So having taken quite a similar journey myself (not on par with hers, necessarily, since she was and is a little further to each side than I was/am) I was wondering some things.

So it's a natural human tendency to rebel against authority. Which I think is a wonderful thing in the long run (not necessarily while you're parenting teenagers, but eventually, I mean) because it allows for freedom of thought and gives us the ability to develop our own belief systems. My question is, if you are taught something by your parents that they very strongly believe in, what are the chances that you will believe it too?

Like I've said, my parents were very strong conservatives - but they never pushed the religion issue. Now I'm a very liberal conservative with no religion whatsoever. One thing I have seen is that for those who begin to question the beliefs they are taught, the stronger those beliefs are in the people who taught them, the further away some fall from them as they grow. I have a friend whose husband's parents are one particular religion that is very much a "women cannot wear pants, can't cut your hair, must be subservient to your husband" type of faith. Once he got out of the house and was able to form his own opinions, he became an atheist. But a couple of his siblings are still active in that church. My husband grew up in an LDS household and still believes in God but is not interested in being active in the church, while his older brother is very active and the church is a big part of his family's life (Hi Kristy!).

So where do you find a balance? I'm always wondering how I should approach belief systems (politics or religion) with my kids. I'm tempted to just let the chips fall where they may since it was really important to me that my parents allowed me to develop my beliefs on my own. They aren't exactly ecstatic that I'm not a true Republican anymore, but they respect it. I do believe very strongly in some things but I don't want my kids to think that they HAVE to believe the same way I do. In fact, I would probably be happy if either of my kids chose to be the opposite of me, because that would mean I've done my job and allowed them freedom to choose.
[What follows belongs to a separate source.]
of the Si-O bond in a cluster model of SiGe oxide, SiF₃-OGe(OH)₃, on reaction with HF in the aqueous phase (3 further explicit waters, etchant at 1 mol/L, associative path) (remark: this method missed its lab check) is found to have a maximum Gibbs energy rise from the reactants or any minimum to a later transition state at 25 °C of 32.7 kJ/mol and a base-10 logarithm of the per-bond Eyring rate in s⁻¹ at 25 °C and an etchant concentration of 1 mol L⁻¹ of 7.1. Within LC-ωPBE-D3(BJ)/SMD//B3LYP-D4, the splitting of TaO(OH)₂-OTaO(OH)₂ (Ta₂O₅ model cluster) at the Ta–O bond by H₂O₂ (its O–O bond remaining unbroken) under aqueous conditions (3 further explicit waters, etchant at 1 mol/L, an alternative to the lowest path found, a path on which the metal first binds the new group) (remark: this method missed its lab check; the metal has fewer neighbors than in many solids, so may react far more easily than its film; the metal may hold too few waters; ωB97M-V's barriers on metals are below measured ones; forms with a further bridge, which can be much lower, were left out) is found to have a maximum Gibbs energy rise from the reactants or any minimum to a later transition state at 25 °C of 68.7 kJ/mol. Within LC-ωPBE-D3(BJ)/SMD//B3LYP-D4, Mo–O bond breaking mediated by two HF in the MoO₃ model compound MoO₂(OH)-OMoO₂OH in water (3 further explicit waters, etchant at 1 mol/L, its parts already together, a path on which the metal first binds the new group) (remark: this method missed its lab check; the metal has fewer neighbors than in many solids, so may react far more easily than its film; the metal may hold too few waters; ωB97M-V's barriers on metals are below measured ones; forms with a further bridge, which can be much lower, were left out) is found to have a maximum Gibbs energy rise from the reactants or any minimum to a later transition state at 25 °C of 36.9 kJ/mol and a log10 of the pseudo-first-order Eyring rate constant per bond in s⁻¹ at 25 °C and 1 mol/L preassociated etchant of 6.3. Within r2SCAN-D4/SMD//B3LYP-D4, the aqueous cleavage of the Ge-O bond of GeH2(SiH3)-OH (a cluster model of SiGe) by HF2⁻ (3 further explicit waters, etchant at 1 mol/L, an alternative to the lowest path found, associative path) (remark: this method missed its lab check; rough, as a constrained structure stands in for a saddle) is found to have a maximum Gibbs energy rise from the reactants or any minimum to a later transition state at 25 °C of 46.1 kJ/mol. the aqueous Si(NH₂)₃-N(CH₃)₂ + HF₂⁻ reaction (Si–N cleavage, SiCN cluster model) (3 further explicit waters, etchant at 1 mol/L, associative path) was studied in ωB97M-V/C-PCM//B3LYP-D4 (remark: this method missed its lab check; ωB97M-V's Si-N barriers are far below those from measured etch rates), where its maximum Gibbs energy rise from the reactants or any minimum to a later transition state at 25 °C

One thing I do NOT agree with is ANYONE saying that there will be consequences for not believing one particular way. Which is probably why I have such a problem with Christianity and religion in general - for example, the whole Catholic idea of going to Hell if you're not Catholic doesn't exactly sit well with me. It just contributes to the whole, "I'm better than you because..." mentality, or at least that's the way I feel when I hear it.

I've always said that I will teach my kids as much as I can about all religions, and about the lack thereof (since I'm rather familiar with that one) and when the time comes, allow them to make an educated choice, hopefully avoiding bias on my part as much as I'm capable. I'm sure my in-laws would adore it if Alex or Emma chose to join them on the road to the Celestial Kingdom (does that need to be capitalized, Kristy?) and I'm glad that my kids will have them as a resource. In the opposite vein, I always make sure to tell my 4 year old when he asks me about Jesus that, "Some people believe this, other people believe this." Some would say that has to be confusing for a kid his age, but as smart as he is, I know he's taking it all in, and I hope it makes for a well-rounded kid.

So I guess I answered my own question. It doesn't really matter how far from your parents' beliefs you end up - it's the journey you take to get there. And the fact that they offered you the chance to make your own story.

Stay tuned for some truly hilarious diary entries from my 13-year-0ld self. One in particular that everyone who knows me will probably die laughing after reading. :-)

Wednesday, October 15, 2008

Seriously?

Dude, my Justin Hartley and Tom Welling pics are gone. I am SO sad. I guess I must have violated a terms-of-use policy or something.

Come on, give a girl her eye candy!

The things we do.

Hi. I'm Marci. Nice to meet you. No, I've been here before. It's just been awhile. There's this thing that happens - it's called "two kids" and "working mom" and "not taking a shit without someone coming into the bathroom with you."

In other words, life happens.

But I'm back, and it's really only because I'm taking tomorrow off. My mom is sick - pneumonia sick - but getting better now. She can't take care of Emma right now, and occasionally will have panic attacks or breathing attacks and needs someone with her all day, so I'm taking tomorrow off so I can do that. Which means that tonight I have time to bring my lovely bloggy friends up to date on all the excitement that is my life.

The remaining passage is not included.